Bet you didn’t know there was such a thing as the New Jersey Commission on Bullying in Schools. Well, there is. And it just issued its report. The title is “There Isn’t a Moment to Lose.”

As George Will might say: Well.

At the risk of insulting a lot of well-intentioned people trying to address what I do not deny is a problem, I have to tell you: The very existence of the commission is part of the problem.

I know … bullying can cause all kinds of issues for the bullied. Serious issues.

But here’s my problem: Bullying is not new. It became a problem at the very moment there was more than one human being on this Earth. It is not confined to the young or to schools. It exists in all cultures, all settings. In schools, yes. And in workplaces, in corporate suites, on street corners, in playgrounds and gyms and … well, anywhere there are people.

Today’s problem with bullying, in this blogger’s humble opinion, is that we’ve raised a generation of children who are shocked to learn that:

1. Life is hard.

2. People are cruel.

Sure schools and workplaces should have systems in place to deal with bullying. That’s the modern way.

But the real way to deal with bullies hasn’t changed in eons:

You do it one on one, face to face, with your shoulders squared and your eyes glaring into the bully’s eyes.

And — I’m gonna say it, brace yourself — maybe with a punch.

In other words, what children need to know is that when they are being bullied, there is only one way out of it. You have to do it yourself. No one can really help. And when you’ve done it, when you’ve faced down a tormentor, you change. You change in a way that makes it a whole lot less likely that you will ever be bullied again. You know it inside. And others know it by looking at you.

It’s called character, and it’s what life is about.
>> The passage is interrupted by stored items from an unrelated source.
At the ML-DFT-r2SCAN level, a crystalline IrNi/HfSiO4 stack, with 2 O/nm² at the interface (remark: a learned potential made the glass) shows a unrelaxed work of separation of 0.98 J/m².

According to ML-DFT-r2SCAN, a crystalline NbZrC2/HfO2 stack, with 4.5 O/nm² at the interface (remark: a learned potential made the glass) has a unrelaxed work of separation of 3.19 J/m².

According to ML-DFT-r2SCAN, a TaY/Al2O3 stack, with 4.5 O/nm² at the interface (remark: a learned potential made the glass) has a unrelaxed work of separation of 3.16 J/m².

At the ML-DFT-r2SCAN level, a Rh3Lu/ZrO2 stack (remark: a learned potential made the glass) shows a unrelaxed work of separation of 3.11 J/m².

At the ML-DFT-r2SCAN level, a Cu3Lu/HfSiO4 stack (remark: a learned potential made the glass) shows a unrelaxed work of separation of 1.92 J/m².

According to ML-DFT-r2SCAN, a TcP/Al2O3 stack (remark: a learned potential made the glass) has a unrelaxed work of separation of 0.93 J/m².

At the ML-DFT-r2SCAN level, largely disordered Y3Tl on amorphous HfO2 (remark: a learned potential made the glass) shows a unrelaxed work of separation of 3.98 J/m².

At the ML-DFT-r2SCAN level, crystalline W3YC4 on amorphous HfO2 with 7 O/nm² between them (remark: a learned potential made the glass) shows a unrelaxed work of separation of 2.92 J/m².

At the ML-DFT-r2SCAN level, an Ag3Si/HfO2 stack, with 7 O/nm² at the interface (remark: a learned potential made the glass) shows a unrelaxed work of separation of 3.60 J/m².

At the ML-DFT-r2SCAN level, a crystalline MoTiC2/ZrO2 stack (remark: a learned potential made the glass) shows a unrelaxed work of separation of 1.48 J/m².

At the ML-DFT-r2SCAN level, a Re3Ta/ZrO2 stack (remark: a learned potential made the glass) shows a unrelaxed work of separation of 3.35 J/m².

According to ML-DFT-r2SCAN, a LaMg/HfO2 stack (remark: a learned potential made the glass) has a unrelaxed work of separation of 2.74 J/m².

According to ML-DFT-r2SCAN, largely disordered NiSr on amorphous HfSiO4 with 4.5 O/nm² between them (remark: a learned potential made the glass) has a unrelaxed work of separation of 2.22 J/m².

At the ML-DFT-r2SCAN level, a largely disordered Ru3Lu/SiO2 stack (remark: a learned potential made the glass) shows a unrelaxed work of separation of 2.76 J/m².

At the ML-DFT-r2SCAN level, a crystalline Ti3Pt/ZrO2 stack, with 4.5 O/nm² at the interface (remark: a learned potential made the glass) shows a unrelaxed work of separation of 4.36 J/m².

At the ML-DFT-r2SCAN level, a Rh/ZrO2 stack (remark: a learned potential made the glass) shows a unrelaxed work of separation of 1.76 J/m².

According to ML-DFT-r2SCAN, a crystalline Ta3MoN4/Al2O3 stack (remark: a learned potential made the glass) has a unrelaxed work of separation of 1.06 J/m².

At the ML-DFT-r2SCAN level, largely disordered TcPb on amorphous ZrO2 (remark: a learned potential made the glass) shows a unrelaxed work of separation of 0.49 J/m².

At the ML-DFT-r2SCAN level, an In3Ru/ZrO2 stack, with 4.5 O/nm² at the interface (remark: a learned potential made the glass) shows a unrelaxed work of separation of 2.16 J/m².

At the ML-DFT-r2SCAN level, Sb3Ni on amorphous HfO2 (remark: a learned potential made the glass) shows a unrelaxed work of separation of 0.28 J/m².

According to ML-DFT-r2SCAN, a crystalline Mo3ScN4/HfO2 stack (remark: a learned potential made the glass) has a unrelaxed work of separation of 2.17 J/m².

According to ML-DFT-r2SCAN, a PbTc/HfO2 stack (remark: a learned potential made the glass) has a unrelaxed work of separation of 0.26 J/m².

At the ML-DFT-r2SCAN level, a crystalline RuTa/HfO2 stack, with 4.5 O/nm² at the interface (remark: a learned potential made the glass) shows a unrelaxed work of separation of 3.25 J/m².

According to ML-DFT-r2SCAN, crystalline W3CoC4 on amorphous Al2O3 (remark: a learned potential made the glass) has a unrelaxed work of separation of 1.03 J/m².

At the ML-DFT-r2SCAN level, an InCr/Al2O3 stack (remark: a learned potential made the glass) shows a unrelaxed work of separation of 0.47 J/m².

At the ML-DFT-r2SCAN level, a crystalline HfAlC2/Al2O3 stack (remark: a learned potential made the glass) shows a unrelaxed work of separation of 2.94 J/m².

At the ML-DFT-r2SCAN level, an AgCr/SiO2 stack (remark: a learned potential made the glass) shows a unrelaxed work of separation of 0.25 J/m².

According to ML-DFT-r2SCAN, crystalline MoNbN2 on amorphous Al2O3 (remark: a learned potential made the glass) has a unrelaxed work of separation of 1.61 J/m².

At the ML-DFT-r2SCAN level, a Lu3Fe/ZrO2 stack (remark: a learned potential made the glass) shows a unrelaxed work of separation of 4.37 J/m².

At the ML-DFT-r2SCAN level, a Hf3Al/ZrO2 stack (remark: a learned potential made the glass) shows a unrelaxed work of separation of 4.01 J/m².

At the ML-DFT-r2SCAN level, AgIr on amorphous HfSiO4 (remark: a learned potential made the glass) shows a unrelaxed work of separation of 0.43 J/m².

According to ML-DFT-r2SCAN, crystalline TaTiRe2 on amorphous ZrO2 (remark: a learned potential made the glass) has a unrelaxed work of separation of 3.82 J/m².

You face down what scares you, or it scares you forever in ways that no school counseling team will ever help.

My comment on this that I was not able to do on the website that I read this editorial on is this.  There are 3 ways of dealing with bullies.  Passively, aggressively, and assertively.  I will comment on them all very soon but on this article I would like to say that only one of these should be acceptable in a society that is civilized.  We should always stand up for ourselves and this calls for being assertive.  There are almost no times that require us to be aggressive and never should we react passively.  There is so much involved in this – but when we have the attitude or belief that it is OK to PUNCH someone because they have treated us poorly we stand no chance of creating a peaceful world for ourselves or others.